Thursday, November 20, 2008

Avast, ye swabs!

Piracy is a terrific little business. Not the stealing music kind of piracy, but the hijacking of ships on the high seas kind. According to an AP article today:

"Somalia's increasingly brazen pirates are building sprawling stone houses, cruising in luxury cars, marrying beautiful women - even hiring caterers to prepare Western-style food for their hostages."

The pirates even use money-counting machines to verify their ransoms. Just like they do in the casinos -- another bastion of piracy.

The article goes on to report how this business has benefited the local economy. Lots of fans of piracy in little impoverished villages such as Harardhere.

Makes you think about joining up, eh? Maybe hanging around in Mogadishu and hoping to get shanghaied. Or is that "Mogadishu-hied?"

Elsewhere in the world there are pirates who are a lot less refined than those from Somalia; they tend to kill people as a standard operating procedure. It's in their business plans and employee handbooks.

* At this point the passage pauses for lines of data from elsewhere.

## the reaction H2* → 2 H* on Mo(110) precovered with 12.5 CO per nm², 1.12 nm² cell
optB88-vdW//rev-vdW-DF2 results
remark: not checked against measurements
ΔE of reaction with adsorbates at infinite separation: -0.14 eV

## the reaction CHNH* → HCN* + H* on Si-terminated hexagonal MoSi2(10-11)
optB88-vdW//rev-vdW-DF2 results
remark: not checked against measurements
ΔE of reaction with adsorbates at infinite separation: 0.01 eV

## clean copper (111) surface, reaction thiophene → C4H3S* + H* (by C-H scission), surface cell area 0.88 nm²
r2SCAN+rVV10 results
remark: not checked against measurements
reaction energy to the adsorbed products relative to the separated reactants (annealed surface): -0.59 eV

## CH₂CNC* dissociation into CH₂C* and CN* on Ru(0001)
optB88-vdW//rev-vdW-DF2 results
remark: not checked against measurements
ΔE of reaction with adsorbates at infinite separation: -0.78 eV

## breakdown of Al(C$_{2}$H$_{5}$)$_{2}$Cl already adsorbed on Al/Co-terminated CoAl(110) into Al(C$_{2}$H$_{5}$)Cl* and C$_{2}$H$_{5}$*
r2SCAN+rVV10//rev-vdW-DF2 results
remark: this method puts whole depositions too far uphill; the slab's lower magnetic state isn't used
ΔE of reaction with adsorbates at infinite separation: -0.72 eV

## clean tungsten (110) surface, reaction Mo(CO)6 → Mo(CO)5* + CO* at a full inhibitor layer of benzenethiol (bound by PhSH → C6H5* + S* + ½ H2; 2.0 per nm²), less one molecule per cell,, surface cell area 1.48 nm²
r2SCAN+rVV10 results
remark: not checked against measurements; other bonds change too
E(adsorbed products) − E(separated reactants): -4.81 eV

## clean (100)-oriented TiN surface, reaction Ru(EtCp)(dmpd) → Ru(dmpd)* + EtCp* (Ru(EtCp)(dmpd) = (2,4-dimethylpentadienyl)(ethylcyclopentadienyl)ruthenium) at a full inhibitor layer of trimethoxy(propyl)silane (bound by Si(nPr)(OMe)3 → SiC5H13O2* + CH3O*; 1.7 per nm²), surface cell area 1.78 nm²
r2SCAN+rVV10 results
remark: not checked against measurements; a product has no bond to the surface, and might desorb; a spectator ligand has slipped on or left its metal
E(adsorbed products) − E(separated reactants): 1.25 eV

## reaction SiH* → H* + Si* on Si/Ti-terminated C54-TiSi2(131) (axes a < b < c)
r2SCAN+rVV10//rev-vdW-DF2 results
remark: not checked against measurements
ΔE of reaction with adsorbates at infinite separation: -0.04 eV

Simulation summary

* orthorhombic WV₇O₁₆ (space group Fmmm): r2SCAN crystallographic density Dx 5.50 g/cm^3, energy relative to the most stable decomposition products 11 meV per atom, atomization energy per atom 6.18 eV atom⁻¹, DOS at the Fermi level 0.36 per eV per atom
* monoclinic PtMgO₃ (space group C2/m): r2SCAN crystallographic density Dx 7.95 g/cm^3, energy relative to the most stable decomposition products 106 meV per atom, atomization energy per atom 4.67 eV atom⁻¹
* orthorhombic TiTl₂O₃ (space group Pnma): r2SCAN+U crystallographic density Dx 7.18 g/cm^3, energy relative to the most stable decomposition products -46 meV per atom
* orthorhombic Be₂Ge₅N₈ (space group Pnma): r2SCAN crystallographic density Dx 5.24 g/cm^3, energy relative to the most stable decomposition products 64 meV per atom, atomization energy per atom 4.77 eV atom⁻¹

{"formula": "willemite-II Si₃N₄", "case": "O substituting for N (O_N), 1 out of 16", "xc": "PBEsol+D3(BJ)", "remark": "doubtful", "net spin moment of the cell [μB]": 0.252, "largest spin moment on one atom [μB]": 0.027}
{"formula": "ZrGeO4", "sg": "I41/a", "case": "(001) surface, 5.3 Å film", "xc": "DFT-PBEsol", "electron affinity [eV]": 3.71}
{"formula": "B33 ZrNi", "sg": "#63", "case": "(001) facet, slab thickness = 6.1 Å", "xc": "PW91", "work function [eV]": 3.33}
{"formula": "PdTa₂S₄Se₂", "sg": "#8", "xc": "PBE+D3(BJ)", "lattice constant a [Å]": 11.88, "lattice constant b [Å]": 3.267, "lattice constant c [Å]": 10.12, "density [g/cm³]": 7.104, "mean distance to the nearest neighbour [Å]": 2.435, "β of the conventional cell [°]": 116.1}
{"formula": "TiHfCN", "sg": "#160", "xc": "DFT-PBE", "lattice constant a [Å]": 3.156, "lattice constant c [Å]": 15.41}
{"formula": "GaAl₂P₂As", "sg": "#156", "case": "neutral Cu interstitial (Cuᵢ), simulation box of 24 atoms", "xc": "hybrid DFT (HSE06)", "remark": "doubtful", "computed widest gap near the Fermi level [eV]": 1.413, "net spin moment of the cell [μB]": 0.500, "largest spin moment on one atom [μB]": 0.018}
{"formula": "W₂MoSi₆", "sg": "#69", "xc": "DFT-PBEsol", "shear modulus (Hill average) [GPa]": 198.4, "Young's modulus (Hill average) [GPa]": 462.8}
{"formula": "CaCd2C3N6", "sg": "C2/m", "xc": "MACE-MPA-0 (machine-learned potential)", "bulk modulus [GPa]": 81}
{"formula": "In2TeSe", "sg": "Cm", "case": "sheet, 2 layers", "xc": "PBE+D3(BJ)", "remark": "doubtful", "electron affinity [eV]": 4.31}
{"formula": "Zn₃SSe₂", "sg": "#186", "case": "neutral Zn vacancy (V_Zn) (next to 3 S and 1 Se), 36-site supercell, all Δμ = 0 relative to the elemental phases", "xc": "PBE+D3(BJ)", "defect formation energy [eV]": 3.69}
{"formula": "Hf₄AgCu", "sg": "#12", "case": "(100) facet, slab thickness = 5.7 Å", "xc": "DFT (LDA)", "work function [eV]": 3.47}
{"formula": "Ta₅Ge₃", "sg": "#69", "xc": "DFT-PBE", "lattice constant a [Å]": 9.427, "lattice constant b [Å]": 9.433, "lattice constant c [Å]": 12.10}
{"formula": "B2 TiZn", "case": "neutral Ti vacancy (V_Ti), 32-atom simulation cell, Zn-rich chemical potentials", "xc": "DFT-PBEsol", "defect formation energy [eV]": 1.62}
{"formula": "In5P3Sb2", "sg": "I-4m2", "case": "(100) surface, 4.3 Å film", "xc": "DFT-PBEsol", "mean distance to the nearest neighbour [Å]": 2.552, "distance between the film's outermost nuclei [Å]": 4.173, "shortest distance between two atoms [Å]": 2.476}
{"formula": "alpha-WO₃", "sg": "#130", "case": "(100) facet, slab thickness = 7.9 Å", "experimental value": "WO3 (P21/c): electron affinity 6.4 eV", "xc": "DFT-PBEsol", "electron affinity [eV]": 6.64}
{"formula": "ScInN₂", "sg": "#10", "xc": "DFT-PBEsol", "computed band gap [eV]": 1.52}
{"formula": "NaBiS₂", "sg": "#43", "case": "(010) facet, slab thickness = 8.8 Å", "experimental value": "NaBiS2 (alloy, Fm-3m): band gap 1.4 eV (nanostructure, optical absorption)", "xc": "HSE06@PBE", "computed band gap [eV]": 1.71}
{"formula": "Mo", "case": "(001) facet, slab thickness = 11.0 Å", "experimental value": "Mo (bcc, Im-3m): mean surface energy 2.2 J/m²", "xc": "DFT-PBEsol", "surface energy [J/m2]": 3.62}
{"formula": "PtTe", "sg": "#166", "case": "Ga substituting for Pt (Ga_Pt), 1 out of 14", "xc": "DFT-PBEsol", "remark": "doubtful", "substitution energy [eV]": 0.64}
{"formula": "Co3Cu", "sg": "I4/mmm", "case": "(100) surface, 3.5 Å film", "xc": "MACE-MPA-0 (machine-learned potential)", "surface energy [J/m2]": 2.11}
{"formula": "Pt₂Si", "sg": "#157", "case": "Ge substituting for Si (Ge_Si) (9-fold site), 1 out of 9", "xc": "DFT-PBEsol", "density of states within about 0.4 eV of the Fermi level [states/eV per atom]": 0.200}
{"formula": "Mg4ZnO5", "sg": "R-3m", "case": "Cl substituting for O (site 3 of 3), 1 in 20", "xc": "DFT-PBE", "lattice constant a [Å]": 3.058, "lattice constant c [Å]": 37.84, "mean distance from the doped site to its 6 nearest neighbours [Å]": 2.412, "change in volume per atom [%]": 4.975}
{"formula": "2H-SiC", "sg": "P63mc", "case": "(10-10) surface, 13.4 Å film, hydrogen-capped", "xc": "HSEsol", "electron affinity [eV]": 2.06}
{"formula": "Cd₅HgSe₅Te", "sg": "#156", "xc": "DFT-PBEsol", "computed gap between filled and empty levels [eV]": 0.000}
Computed values

RPBE + transition-state theory with r2SCAN vibrations predicts that Ru2Al3 in I4/mmm (stoichiometric crystal) (remark: the same calculation in r2SCAN missed its lab check on diffusion in compounds; a lower path may exist; uses lower magnetic states in which it wasn't relaxed) has an Arrhenius activation energy of the c-axis mass-transport diffusion coefficient of Ru (not the tracer coefficient) at 300 °C of 5.53 eV, a lg D of Ru parallel to c at 100 °C, mass-transport diffusivity rather than tracer diffusivity, D in cm² s⁻¹ of -73.0, a lg D of Ru parallel to c at 300 °C, mass-transport diffusivity rather than tracer diffusivity, D in cm² s⁻¹ of -47.2 and a lg D of Ru parallel to c at 400 °C, mass-transport diffusivity rather than tracer diffusivity, D in cm² s⁻¹ of -40.0.
transition-state theory on r2SCAN+rVV10 gives the Ru monomer on Mo(110) with a quarter of the first-layer atoms replaced by Sn (remark: not checked against measurements; the added element's arrangement is assumed) a single-path hopping rate in the most favourable direction at 25 °C of 7.7e-10 s⁻¹, a single-path hopping rate in the most favourable direction at 100 °C of 1.4e-05 s⁻¹, a single-path hopping rate in the most favourable direction at 250 °C of 0.98 s⁻¹ and a single-path hopping rate in the most favourable direction at 400 °C of 470 s⁻¹.
r2SCAN+rVV10//rev-vdW-DF2 gives the elementary step SiH2I* + * → SiHI* + H* on NbSi2(10-12) with Si termination (remark: not checked against measurements; a bond is so stretched that an adsorbate may be little more than its pieces) an energy of reaction with all species adsorbed separately of -0.26 eV.
r2SCAN-D4//ωB97X-D3(BJ) predicts that gaseous WH2F3 (name: trifluorodihydridotungsten) (remark: not checked against measurements) has a vertical ionisation energy (VIE) of 8.73 eV, an adiabatic ionization energy (AIE) of 8.40 eV and an EA_v of 0.81 eV.
r2SCAN+rVV10 with HSE06 band edges gives a Be substitutional on W in 2H-WS2 in P6_3/mmc (chemical potentials referenced to the elemental phases) (remark: a lower state may be missing; not checked against measurements) a defect formation enthalpy with the Fermi energy at midgap of 4.15 eV and a ground-state defect charge for E_F − E_V = E_g/2 of -1 e.
rev-vdW-DF2//r2SCAN+rVV10 predicts that tetrakis(dimethylamido)hafnium adsorbed on a full inhibitor layer of trimethylamine (bound by NMe3 → C3H8N* + ½ H2; 3.2 per nm²) on Ru (0001), bare (surface cell area 1.57 nm²) (remark: not checked against measurements) has a molecular ΔE_ads (negative for binding) of -0.68 eV.
PBE0-D3(BJ) on r2SCAN+rVV10 geometries gives the reaction Si-O + H2 → Si-H + H-O of one molecule with one Si-O bond in PSG with a 1:8 P:Si atomic ratio (modeled as Si32P4O74) (a single typical 1.62 Å bond between the attacked Si (bound to 4 O) and the leaving O (bound to 2 Si, bond angle 148°)) (remark: barely checked against measurements; the glass is a bond-switching model; probably about 0.2 eV too low, to judge by coupled cluster on molecules) a saddle-point energy (isolated molecule + pristine glass taken as zero) of 2.72 eV and an activation energy E_a from the lowest-energy pre-reaction state at the bond of 2.65 eV.
DFT-PBEsol gives SrPt2 in Fd-3m (r2SCAN structure) a ρ₀λ product (constant mean free path approximation) of 12.1 ×10⁻¹⁶ Ω m².
DFT-r2SCAN predicts that an O interstitial in cubic BN (defect charge +1, spin magnetic moment 1 μ_B) has a nearest-neighbor O–N distance of 1.29 Å, an O–N stretching force constant for the nearest N atom of 52.1 eV/Å², an interatomic separation r(O-B) for the 2 B atoms closest to O of 1.49 Å and an O–B bond-stretching force constant (2 nearest B neighbours) of 9.2 eV/Å².
PBEsol + transition-state theory with r2SCAN vibrations gives Al3Ni5 in Cmmm (off-stoichiometric with 0.2 at% extra Al, axes chosen so that a < b) (remark: the same calculation in r2SCAN missed its lab check on diffusion in compounds; a lower path may exist) a -d ln D/d(1/k_BT) at 300 °C, D being the net-transport (not tracer) diffusivity of Al along a of 3.04 eV, a log₁₀ of the a-axis Al diffusivity for net mass transport (not the tracer diffusivity) in cm²/s at 100 °C of -44.2, a log₁₀ of the a-axis Al diffusivity for net mass transport (not the tracer diffusivity) in cm²/s at 300 °C of -29.9 and a log₁₀ of the a-axis Al diffusivity for net mass transport (not the tracer diffusivity) in cm²/s at 400 °C of -25.9.
DFT (LDA) predicts that t-Hf0.5Zr0.5O2:Sb (P42/nmc) with 12.5% Sb on the cation sublattice and 3.12% charge-compensating V_O on the O sublattice (cell and ions relaxed to zero stress, single Hf14Zr14Sb4O62 SQS cell) (remark: not checked against measurements; the tetragonal cell is distorted, and is tetragonal only on average) has an average high-frequency dielectric constant ε_∞ of 5.61.
rev-vdW-DF2//r2SCAN+rVV10 gives the reaction O-H* + Hf(MeCp)2Me(OMe) → O-Hf(MeCp)2Me* + MeOH (Hf(MeCp)2Me(OMe) = methoxo(methyl)bis(methylcyclopentadienyl)hafnium) at a full inhibitor layer of trimethoxy(propyl)silane (bound by Si(nPr)(OMe)3 + H* → SiC5H13O2* + CH4O; 2.8 per nm²) on amorphous SiO2 with 4.1 OH/nm² (surface cell area 1.45 nm²) (remark: not checked against measurements; from a constrained structure, not a true saddle; one patch of a glass that a learned potential made; the slab has a lower form) an E_TS − E(separated reactants) of 3.90 eV, a ΔE‡ (from the adsorbed state) of 4.56 eV and a transition-state destabilization by the inhibitor (positive if raised), inhibited minus uninhibited surface at their respective best sites of 4.63 eV.
HSE06 on r2SCAN geometries predicts that an O atom (bonded to 2 Ga and 1 Zn; 2.50 Å from the defect) at interstitial H (charge -1; as a hydroxyl; nearest metals Zn at 2.4 Å, Zn at 2.4 Å, Zn at 2.4 Å, Ga at 2.9 Å and Zn at 2.9 Å) in a-Ga-Zn-O (cation ratio Ga:Zn = 1:5) (remark: such values missed their lab check; a learned potential made the glass; metals trap two of the electrons, and in HSE06 such forms are almost never as stable as charge +1) has a ¹⁷O quadrupolar coupling constant C_Q of 5.29 MHz.
CCSD(T)//ωB97X-D3(BJ) gives the gas-phase dissociative ionization e⁻ + VCl → V⁺ + Cl + 2 e⁻ (remark: not checked against measurements) a 0 K thermochemical threshold energy of 11.00 eV.
DFT-r2SCAN gives a Ga atom (bonded to 4 O; 3.33 Å from the defect) at interstitial H (charge +1; as a hydroxyl; nearest metals Zn at 2.4 Å, Zn at 2.5 Å, In at 2.6 Å, In at 2.8 Å and Ga at 3.3 Å) in amorphous InGaZnO4 cooled from the melt at 3 K/ps (remark: such values missed their lab check; a learned potential made the glass) a C_Q (e²qQ/h) of ⁷¹Ga of 22.0 MHz and an asymmetry parameter η of the electric field gradient tensor of 0.31.
PBEsol + defect scattering theory predicts that N substituting for Mo in an off-center position in Mo3Si in Pm-3n (remark: not checked against measurements) has a residual resistivity per atomic percent in the dilute limit of 20.0 μΩ cm per at.%.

- K3P in P63/mmc: AMSET without the carriers' screening of phonons (r²SCAN's bands fitted to HSE06's, with spin-orbit coupling) share of polar phonons in the pure crystal's scattering of electrons at 600 K 99 %, ratio of the best axis's peak power factor with electrons at 600 K by AMSET to the worst axis's at that doping 1.4, peak power factor with electrons at 600 K by AMSET along the best axis 3.1 μW/(cm K²), conductivity with 10¹⁹ electrons per cm³ at 600 K by AMSET 53 S/cm, mobility with 10¹⁹ electrons per cm³ at 600 K by AMSET 33 cm²/(V s)
- HgAg2SiSe2S2 in C2: AMSET without the carriers' screening of phonons (r²SCAN's bands fitted to HSE06's, with spin-orbit coupling) share of polar phonons in the pure crystal's scattering of electrons at 600 K 94 %, ratio of the best axis's peak power factor with electrons at 600 K by AMSET to the worst axis's at that doping 1.6, peak power factor with electrons at 600 K by AMSET along the best axis 3.5 μW/(cm K²), conductivity with 10¹⁹ electrons per cm³ at 600 K by AMSET 77 S/cm, mobility with 10¹⁹ electrons per cm³ at 600 K by AMSET 48 cm²/(V s)
- Ag2MgGeS4 in I-4: AMSET without the carriers' screening of phonons (r²SCAN's bands fitted to HSE06's, with spin-orbit coupling) share of polar phonons in the pure crystal's scattering of electrons at 600 K 91 %, ratio of the best axis's peak power factor with electrons at 600 K by AMSET to the worst axis's at that doping 1.0, peak power factor with electrons at 600 K by AMSET along the best axis 4.0 μW/(cm K²), conductivity with 10¹⁹ electrons per cm³ at 600 K by AMSET 82 S/cm, mobility with 10¹⁹ electrons per cm³ at 600 K by AMSET 51 cm²/(V s)
- GaY3S6 in R3: AMSET without the carriers' screening of phonons (r²SCAN's bands fitted to HSE06's, with spin-orbit coupling) share of polar phonons in the pure crystal's scattering of electrons at 600 K 97 %, ratio of the best axis's peak power factor with electrons at 600 K by AMSET to the worst axis's at that doping 1.9, peak power factor with electrons at 600 K by AMSET along the best axis 7.0 μW/(cm K²), conductivity with 10¹⁹ electrons per cm³ at 600 K by AMSET 5 S/cm, mobility with 10¹⁹ electrons per cm³ at 600 K by AMSET 3 cm²/(V s)
- SrP2 in P2_1/c: AMSET without the carriers' screening of phonons (r²SCAN's bands fitted to HSE06's, with spin-orbit coupling) share of polar phonons in the pure crystal's scattering of electrons at 600 K 98 %, ratio of the best axis's peak power factor with electrons at 600 K by AMSET to the worst axis's at that doping 1.9, peak power factor with electrons at 600 K by AMSET along the best axis 6.0 μW/(cm K²), conductivity with 10¹⁹ electrons per cm³ at 600 K by AMSET 24 S/cm, mobility with 10¹⁹ electrons per cm³ at 600 K by AMSET 15 cm²/(V s)
- Ga2NaCsH8 in R-3: AMSET without the carriers' screening of phonons (r²SCAN's bands fitted to HSE06's, with spin-orbit coupling) share of polar phonons in the pure crystal's scattering of electrons at 600 K 98 %, ratio of the best axis's peak power factor with electrons at 600 K by AMSET to the worst axis's at that doping 1.1, peak power factor with electrons at 600 K by AMSET along the best axis 4.2 μW/(cm K²), conductivity with 10¹⁹ electrons per cm³ at 600 K by AMSET 5 S/cm, mobility with 10¹⁹ electrons per cm³ at 600 K by AMSET 3 cm²/(V s)
- HfBaN2 in P4/nmm: AMSET without the carriers' screening of phonons (r²SCAN's bands fitted to HSE06's, with spin-orbit coupling) share of polar phonons in the pure crystal's scattering of electrons at 600 K 94 %, ratio of the best axis's peak power factor with electrons at 600 K by AMSET to the worst axis's at that doping 15.0, peak power factor with electrons at 600 K by AMSET along the best axis 7.9 μW/(cm K²), conductivity with 10¹⁹ electrons per cm³ at 600 K by AMSET 31 S/cm, mobility with 10¹⁹ electrons per cm³ at 600 K by AMSET 19 cm²/(V s)
- PdCaP2O7 in Imma: AMSET without the carriers' screening of phonons (r²SCAN's bands fitted to HSE06's, with spin-orbit coupling) share of polar phonons in the pure crystal's scattering of electrons at 600 K 90 %, ratio of the best axis's peak power factor with electrons at 600 K by AMSET to the worst axis's at that doping 5.6, peak power factor with electrons at 600 K by AMSET along the best axis 0.6 μW/(cm K²), conductivity with 10¹⁹ electrons per cm³ at 600 K by AMSET 0.00 S/cm, mobility with 10¹⁹ electrons per cm³ at 600 K by AMSET 0.0 cm²/(V s)
- BeGeAsP in Cc: AMSET without the carriers' screening of phonons (r²SCAN's bands fitted to HSE06's, with spin-orbit coupling) share of polar phonons in the pure crystal's scattering of electrons at 600 K 92 %, ratio of the best axis's peak power factor with electrons at 600 K by AMSET to the worst axis's at that doping 2.0, peak power factor with electrons at 600 K by AMSET along the best axis 42.5 μW/(cm K²), conductivity with 10¹⁹ electrons per cm³ at 600 K by AMSET 167 S/cm, mobility with 10¹⁹ electrons per cm³ at 600 K by AMSET 104 cm²/(V s)
- normal spinel In2MgS4: AMSET without the carriers' screening of phonons (r²SCAN's bands fitted to HSE06's, with spin-orbit coupling) share of polar phonons in the pure crystal's scattering of electrons at 600 K 99 %, ratio of the best axis's peak power factor with electrons at 600 K by AMSET to the worst axis's at that doping 1.0, peak power factor with electrons at 600 K by AMSET along the best axis 10.8 μW/(cm K²), conductivity with 10¹⁹ electrons per cm³ at 600 K by AMSET 34 S/cm, mobility with 10¹⁹ electrons per cm³ at 600 K by AMSET 21 cm²/(V s)

Computed values

r2SCAN meta-GGA gives perovskite KMgF3 [Pm-3m] a volumetric mass density of 3.17 g/cm3, a formation energy with respect to competing phases of -24 meV atom⁻¹ and a cohesive energy (E_coh) of 4.62 eV per atom. In the lab, KMgF3 (Pm-3m) shows a density of 3.151 g/cm³ (perovskite, single crystal, 298 K, bulk density).
r2SCAN meta-GGA gives Ni3InN [Cmcm] a volumetric mass density of 8.38 g/cm3, a formation energy with respect to competing phases of 153 meV atom⁻¹, a cohesive energy (E_coh) of 4.21 eV per atom and a D(E_F) of 0.42 per eV per atom.
r2SCAN+rVV10 predicts that layered Li2MnO3 [C2/m] has a volumetric mass density of 4.00 g/cm3, a formation energy with respect to competing phases of -86 meV atom⁻¹ and a cohesive energy (E_coh) of 4.84 eV per atom. In experiments on Li2MnO3 (C2/m), the density is 3.9 g/cm³ (monoclinic).
r2SCAN meta-GGA gives CsMgP [P4/nmm] a volumetric mass density of 3.56 g/cm3, a formation energy with respect to competing phases of -145 meV atom⁻¹ and a cohesive energy (E_coh) of 2.71 eV per atom.
r2SCAN+U+rVV10 predicts that V2O5 [Cm] has a volumetric mass density of 3.85 g/cm3. Experiment gives V2O5 (Pmmn) a density of 3.357 g/cm³.
r2SCAN meta-GGA predicts that Ac2AsSe [R-3m] has a volumetric mass density of 7.76 g/cm3, a formation energy with respect to competing phases of -16 meV atom⁻¹, a cohesive energy (E_coh) of 5.14 eV per atom and a D(E_F) of 0.36 per eV per atom.
r2SCAN meta-GGA predicts that Gd6CrO12 [R-3] has a volumetric mass density of 7.58 g/cm3, a formation energy with respect to competing phases of 101 meV atom⁻¹ and a cohesive energy (E_coh) of 6.51 eV per atom.
r2SCAN meta-GGA gives NaCo2S2 [Pnma] a volumetric mass density of 4.19 g/cm3, a formation energy with respect to competing phases of 94 meV atom⁻¹, a cohesive energy (E_coh) of 3.89 eV per atom and a D(E_F) of 0.25 per eV per atom.
r2SCAN meta-GGA predicts that Ca2Al2Ge2Te [P3m1] has a volumetric mass density of 3.92 g/cm3, a formation energy with respect to competing phases of 60 meV atom⁻¹ and a cohesive energy (E_coh) of 3.89 eV per atom.
r2SCAN meta-GGA gives beta-MoSi2 [P6_222] a volumetric mass density of 6.33 g/cm3 and a cohesive energy (E_coh) of 5.43 eV per atom. As measured, it has a density of 6.32 g/cm³ (β, CrSi2 type).
r2SCAN meta-GGA gives Fe2Au [P4/nmm] a volumetric mass density of 12.31 g/cm3, a formation energy with respect to competing phases of 25 meV atom⁻¹, a cohesive energy (E_coh) of 4.23 eV per atom and a D(E_F) of 0.57 per eV per atom.
r2SCAN+U gives Sr5CaFe4O12 [Amm2] a volumetric mass density of 4.94 g/cm3 and a formation energy with respect to competing phases of 23 meV atom⁻¹.
r2SCAN meta-GGA predicts that Hf5ZrC6 [C2/m] has a volumetric mass density of 11.61 g/cm3, a formation energy with respect to competing phases of 2 meV atom⁻¹, a cohesive energy (E_coh) of 8.00 eV per atom and a D(E_F) of 0.12 per eV per atom.
r2SCAN meta-GGA predicts that Ca5Pd2Ge [I4/mcm] has a volumetric mass density of 3.81 g/cm3, a formation energy with respect to competing phases of 29 meV atom⁻¹, a cohesive energy (E_coh) of 3.44 eV per atom and a D(E_F) of 0.51 per eV per atom.
r2SCAN+rVV10 predicts that TcGa31Sn7Sb16AsTe8 [Cm] has a volumetric mass density of 5.55 g/cm3, a formation energy with respect to competing phases of 81 meV atom⁻¹, a cohesive energy (E_coh) of 3.17 eV per atom and a D(E_F) of 0.00 per eV per atom.
r2SCAN meta-GGA gives Sc10Pt4Cu3Ag3Sn6Sb4 [P2] a volumetric mass density of 7.63 g/cm3, a formation energy with respect to competing phases of 29 meV atom⁻¹, a cohesive energy (E_coh) of 4.61 eV per atom and a D(E_F) of 0.06 per eV per atom.
r2SCAN meta-GGA gives NaCa3SiS3 [Pban] a volumetric mass density of 2.41 g/cm3, a formation energy with respect to competing phases of 38 meV atom⁻¹ and a cohesive energy (E_coh) of 4.43 eV per atom.
r2SCAN+rVV10 gives Sr2Ca3V3O13 [P-1] a volumetric mass density of 3.76 g/cm3, a formation energy with respect to competing phases of -5 meV atom⁻¹ and a cohesive energy (E_coh) of 6.06 eV per atom.
r2SCAN+U predicts that Co3V2O8 [Cmce] has a volumetric mass density of 4.69 g/cm3 and a formation energy with respect to competing phases of -27 meV atom⁻¹. Measurements on it find a density of 4500 kg/m³, or 4.5 g/cm³.
r2SCAN meta-GGA predicts that perovskite LaYO3 has a volumetric mass density of 6.00 g/cm3, a formation energy with respect to competing phases of 16 meV atom⁻¹ and a cohesive energy (E_coh) of 7.08 eV per atom.
r2SCAN meta-GGA gives Mn3Al2B [P4132] a volumetric mass density of 5.27 g/cm3, a formation energy with respect to competing phases of 144 meV atom⁻¹, a cohesive energy (E_coh) of 4.07 eV per atom and a D(E_F) of 0.51 per eV per atom.
r2SCAN meta-GGA predicts that Mn5AlB4 [Pmmm] has a volumetric mass density of 5.93 g/cm3, a formation energy with respect to competing phases of 88 meV atom⁻¹, a cohesive energy (E_coh) of 4.80 eV per atom and a D(E_F) of 0.38 per eV per atom.
r2SCAN meta-GGA predicts that Bi2Si3O9 [P6_3/m] has a volumetric mass density of 5.56 g/cm3, a formation energy with respect to competing phases of 3 meV atom⁻¹ and a cohesive energy (E_coh) of 5.60 eV per atom.
r2SCAN meta-GGA gives InGa5S6 [Cm] a volumetric mass density of 3.88 g/cm3, a formation energy with respect to competing phases of 11 meV atom⁻¹ and a cohesive energy (E_coh) of 3.60 eV per atom.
DFT results

At the PET-OMAD-S (machine-learned potential) level, orthorhombic Ti2NbRh2Cu2Al [No. 25] (remark: doubtful: it relaxed to a cell whose proportions differ from the given one's by over 8%) shows a Ti3Rh2Cu2Al–Nb3Rh2Cu2Al mixing energy (Pmm2 endmembers as reference) of 1.398 meV per atom.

{"compound": "K3MnB2O6", "space_group": "Pnnm", "method": "PBE+U", "average volume per atom [A^3/atom]": 16.0}
{"compound": "VGeSi", "space_group": "I4mm", "method": "LDA", "average volume per atom [A^3/atom]": 13.1}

So I guess the Somali pirates are "nicer" than others, even if they're not as cute as Johnny Depp. Still, they present a problem. Actually, they REpresent a problem: poverty, desperation, non-existent government. At minimum, Somalia ought to regulate these guys -- or tax their profits. But neither of those is going to happen.

This situation is rather like a war, it seems to me. And there ought to be some organization (the United Nations?) mounting protective measures and going on the offense against the pirates.

The British Parliament passed "The Piracy Act 1698" in, well, 1698 -- declaring that piracy was a crime against their nation and punishable by death. The Brits changed the law several times, eventually deciding that death was too harsh unless the crime involved violence.

The United Nations Convention on the Law of the Sea (1982), defines piracy. All nations are required to prosecute piracy according to their internal laws. The Royal Navy, though was notified by the Foreign Office not to capture pirates from Somalia because to do so would "breach their human rights." That's because the penalty for piracy under sharia law in Somalia is beheading and whacking off of arms and legs and such. And if the pirates are captured and brought to Old Bailey they would be able to apply for asylum in Britain. And then you'd have even more pirates in Canary Wharf than work there now for various financial institutions. Not good.

I think it's kind of chicken of the Royal Navy and the U.S. Navy not to go after these guys and put them in jail. But that would require some revisions to the civil rights and asylum laws of those nations. So first, let's get that done. Then let's get some war ships to patrol those waters. Then let's send a couple cruise missiles or those fancy drones they use in Iraq to take out the fancy new houses of the pirates there in Harardhere; they should be easy to identify among the mud huts.

Or we could do something about the roots of the problem: extreme poverty and no functioning government in Somalia.